As I started out my retouch without any big assumptions, I wasn’t intending to completely reverse the tonality of this image. But in the moment I was in, I didn’t appreciate the coldness next to the pink of the cheeks, it seemed to add coldness to the image. So I went about giving the image a warm tint by editing the B* Channel. I added a midpoint to the curve and raised it a few points, I changed the endpoints of the curve to lower overall contrast in the B* Channel so that the yellow created was by no means a saturated hue.
To accentuate and smooth the highlights for the glamourous look I used a basic Gaussian Overlay layer. To get the effect, start a new layer – Photoshop Menu item “Image –> Apply Image” with the settings:
- Layer: Merged
- Channel: Lab
- Target (double check that it’s your new layer)
- Blending: Normal
- This will have created a layer that looks like everything you’ve done
- Photoshop Menu “Filter –> Blur –> Gaussian Blur”
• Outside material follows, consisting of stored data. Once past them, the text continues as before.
DFT results

- free pair of neutral strontium and iridium atoms, lowest electronic state found, the interaction energy over the bare nuclei's repulsion: scalar-relativistic r2SCAN (remark: not checked against measurements; lacks spin-orbit coupling, which matters here) Coulomb screening factor for atoms 1.8 Å apart 4.78e-05, Coulomb screening factor for atoms 2 Å apart -7.56e-05, Coulomb screening factor for atoms 2.2 Å apart -0.000144
- *CH3C → *CH2C + *H over Ru(10-11): harmonic transition-state theory on RPBE//rev-vdW-DF2 log10 k_f(200 °C) in s⁻¹ 5.9, log10 k_f(300 °C) in s⁻¹ 7.1, log10 k_f(400 °C) in s⁻¹ 7.9, log10 of the site-normalized backward rate constant in s⁻¹ at unit coverages, 300 °C 8.4
- the gas-phase reaction Cr(Me-amd)3 → Cr(Me-amd)2 + Me-amd, Me-amd: N,N'-dimethylacetamidinato: PBE0-D3(BJ) reactant Cr-N distance to the leaving group 2.039 Å, Wiberg-Mayer bond order to the leaving group (total) 0.83, net charge on the dissociating ligand in the undissociated reactant from Bader analysis -0.60 e, vertical electronic dissociation energy (unrelaxed fragments) 414 kJ mol⁻¹
- Al (Fm-3m), (310) surface, 15.8 Å slab, with a stepped cut in a cell of 6.31 × 7.98 Å, for the Al atom 1.05 Å below the outermost atom: DFT-r2SCAN q_Bader 0.09 e, minimum Al-Al distance 2.738 Å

## InCa<sub>3</sub>O (space group P6<sub>3</sub>/mmc)
MACE-MPA-0 (machine-learned potential) results
mean atomic volume: 24.6 Å³/atom

## Y<sub>2</sub>CI<sub>2</sub> (space group R-3m)
r2SCAN+D3(BJ) results
mean atomic volume: 27.0 Å³/atom

## In<sub>3</sub>BiSe<sub>6</sub> (space group P2<sub>1</sub>/m)
DFT (PBEsol) results
mean atomic volume: 26.5 Å³/atom

## CaCu5-type Co<sub>5</sub>Y
MACE-MPA-0 (machine-learned potential) results
mean atomic volume: 13.8 Å³/atom
observed: volume 13.88 Å³/atom (diffraction)

## In<sub>6</sub>NSb<sub>3</sub>As<sub>2</sub> (space group Cm)
DFT (r2SCAN) results
mean atomic volume: 28.9 Å³/atom

## LiLuRhSb (space group Imm2)
SevenNet-0 (machine-learned potential) results
mean atomic volume: 17.8 Å³/atom

## YLu3Ni16Cd4 (space group P-43m)
BEEF-vdW results
mean atomic volume: 14.5 Å³/atom

## MnSi<sub>2</sub> (manganese disilicide) (space group I4/mmm)
DFT (PBEsol) results
mean atomic volume: 11.5 Å³/atom

## SnS (stannous sulfide) (space group I4/m)
MACE-MPA-0 (machine-learned potential) results
mean atomic volume: 31.8 Å³/atom
observed: SnS (Pnma): volume 24.31 Å³/atom (diffraction)

## Cd8O2Se5S (space group P1)
DFT (r2SCAN) results
mean atomic volume: 24.8 Å³/atom

## SnGeSe<sub>2</sub> (space group P2<sub>1</sub>/c)
rVV10 results
mean atomic volume: 27.0 Å³/atom

## Sn<sub>2</sub>Pd<sub>5</sub> (space group Ibam)
r2SCAN+D3(BJ)-ATM results
mean atomic volume: 16.6 Å³/atom

## In2MnNiO6 (space group P21/c)
hybrid DFT (HSE06) results
mean atomic volume: 10.3 Å³/atom

## Ca3MgTi4O12 (space group Pm)
DFT (r2SCAN) results
mean atomic volume: 10.9 Å³/atom

## Ni<sub>4</sub>Pt<sub>4</sub>FeMn<sub>2</sub> (space group Immm)
SevenNet-0 (machine-learned potential) results
remark: doubtful: it relaxed to a cell whose proportions differ from the given one's by over 8%
mean atomic volume: 13.3 Å³/atom

## ZnSr<sub>2</sub>NAs (space group P2<sub>1</sub>/m)
DFT (r2SCAN) results
mean atomic volume: 22.7 Å³/atom

## Al<sub>7</sub>Nb<sub>4</sub>Ta<sub>2</sub> (space group R-3m)
SevenNet-l3i5 (machine-learned potential) results
mean atomic volume: 16.5 Å³/atom

## Ti5Zn2Al (space group I4/mmm)
PET-MAD-S 1.6 (machine-learned potential) results
mean atomic volume: 15.9 Å³/atom

## Ga<sub>2</sub>STe<sub>2</sub> (space group Cm)
PET-OMat-S (machine-learned potential) results
mean atomic volume: 30.1 Å³/atom

## GaZn<sub>2</sub>Hf<sub>5</sub> (space group I4/mmm)
PET-MAD-S 1.6 (machine-learned potential) results
mean atomic volume: 18.7 Å³/atom

## ScS (space group P63/mmc)
PET-OMat-S (machine-learned potential) results
mean atomic volume: 18.2 Å³/atom
observed: ScS (Fm-3m): volume 17.23 Å³/atom (diffraction)

## CsNaZnS2 (space group C2/c)
hybrid DFT (HSE06) results
mean atomic volume: 26.7 Å³/atom

## TiMgN<sub>2</sub> (space group Pnma)
hybrid DFT (HSE06) results
mean atomic volume: 11.3 Å³/atom

## CuAgMg<sub>4</sub> (space group I422)
PET-OMat-S (machine-learned potential) results
mean atomic volume: 19.5 Å³/atom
First-principles data

crystal & system & theory & remark & quadrupole coupling constant C_Q of ¹¹⁵In [MHz] \\
\hline
reduced-density amorphous InGaZnO4 (ρ = 5.24 g cm⁻³) & In atom (bonded to 5 O; 3.79 Å from the defect) at interstitial H (charge -1; as a hydroxyl; nearest metals In at 2.6 Å, In at 2.6 Å, Ga at 2.7 Å, Ga at 2.8 Å and In at 2.8 Å) & HSE06 on r2SCAN geometries & such values missed their lab check, which had only other elements; a learned potential made the glass; metals trap two of the electrons, and in HSE06 such forms are almost never as stable as charge +1 & 233 \\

Calculated properties

Te<sub>2</sub>SeO<sub>7</sub> (P-1)
functional: G0W0@r²SCAN (with r²SCAN's spin-orbit coupling added)
minimum vertical band gap from one-shot GW with spin-orbit coupling: 5.15 eV
theoretical difference between the direct and fundamental band gaps (G0W0+SOC): 0.02 eV

AgBaO<sub>3</sub> (Pm-3m)
functional: DFT-r2SCAN
decomposition energy (negative if stable): 168 meV/atom
N(E<sub>F</sub>): 0.60 per eV per atom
DFT results

r²SCAN run on scheelite LuNbO4, (001) plane strained biaxially by +0.8% finished: harmonic average of the effective mass of holes over crystal directions = 2.088 m0, elastic strain energy = 1.349 meV/atom, mean biaxial stress (tension positive) = 2.890 GPa
GGA-PBEsol run on ordered CuCo2Sn0.75Si0.25 (No. 166) finished: spin polarization near the Fermi level = -3.61 %, maximum local spin moment = 0.220 μB
GGA-PBEsol run on Ba2SrCdTe4 (No. 74), Imma atomic arrangement with 62% mixed pairs finished: V/N = 36.8 Å³/atom
MACE-MPA-0 (machine-learned potential) run on CoCu2Al3 (P-3m1) finished: C44 = 48.52 GPa, Hill-averaged Poisson ratio = 0.344, longitudinal acoustic velocity (polycrystalline average) = 6.148 km/s, polycrystalline transverse sound velocity = 2.998 km/s, Debye temperature from elastic constants = 431.9 K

crystal  space group  method  n(589 nm) at 3° from the a axis  RI at 589 nm (along b)  589 nm index of refraction with vibration direction nearly normal to (001)
NiMnV2O7  C2  r2SCAN+U shifted to the HSE06 gap  2.36  2.56  2.58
First-principles data

HgAl2GeSb4 (space group I-42m) (temperature: 300, grain: 50) was studied in Boltzmann equation in PET-MAD, on a structure that the potential relaxed and DFT didn't, where its mean phonon thermal conductivity κ_ph at 300 K and 50 nm grain size from the Boltzmann transport equation with a machine-learned interatomic potential equals 1.96 W/m·K. Within Boltzmann equation in PET-MAD, on a structure that the potential relaxed and DFT didn't, HgGa₂SnAs₄ (space group I-42m, no. 121) (temperature: 300, grain: 50) is found to have a mean phonon thermal conductivity κ_ph at 300 K and 50 nm grain size from the Boltzmann transport equation with a machine-learned interatomic potential of 2.40 W/m·K.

- Select a size of 10-20 pixels
Change the layer mode to soft light and pull back the opacity 80% or to taste for your image. The F1 command in the ONE ACTION workflow, will set this up for you – you should run it after you’ve retouched the majority of the elements of your image, as the final smoothing kiss.
The warm, golden touched image above is nice, but the bright highlight on the side of the subject’s face and shoulder seem to be distracting me. The ‘presence’ of the image flows from the subject’s penetrating eyes. SO, I go to my collection of textures looking for answers….
Grabbing a quick Beautiful Blur, I drop it in and change the layer blending mode to COLOR, allowing for the luminosity (lightness or darkness) to flow from the underlying image – but all color to emanate from the COLOR layer. Above is a close up of the resulting look. One layer is not regularly enough when it comes to achieving sophisticated color, so I dove back into my collections and grabbed a darker image from the Organic Vignette set (still being developed) and applied it with a layer mode of multiply.
The result of the blurry and colorful image set to multiply is seen here. To help you visualize what kind of images work well as texture overlays, shown here is the image used in Multiply mode.
While interestingly flat in contrast, I feel the urge to give it a slight boost, and so I follow that creative urge with another adjustment layer. As I paint I paint with the intent to make light real.
Notice the S curve adjusting the highlights – painted in with my pressure sensitive Wacom tablet I achieve a touch of contrast across the subject’s near cheek, forehead, eyes, near shoulder, and nape of the neck.
The light becomes real as I have understood the suggestive power of darkness – my creative urge feels calmed and satisfied.
Here’s a good look at it in a screen filling size:
Thanks for reading, I hope this tutorial enlightens your understanding and creative path.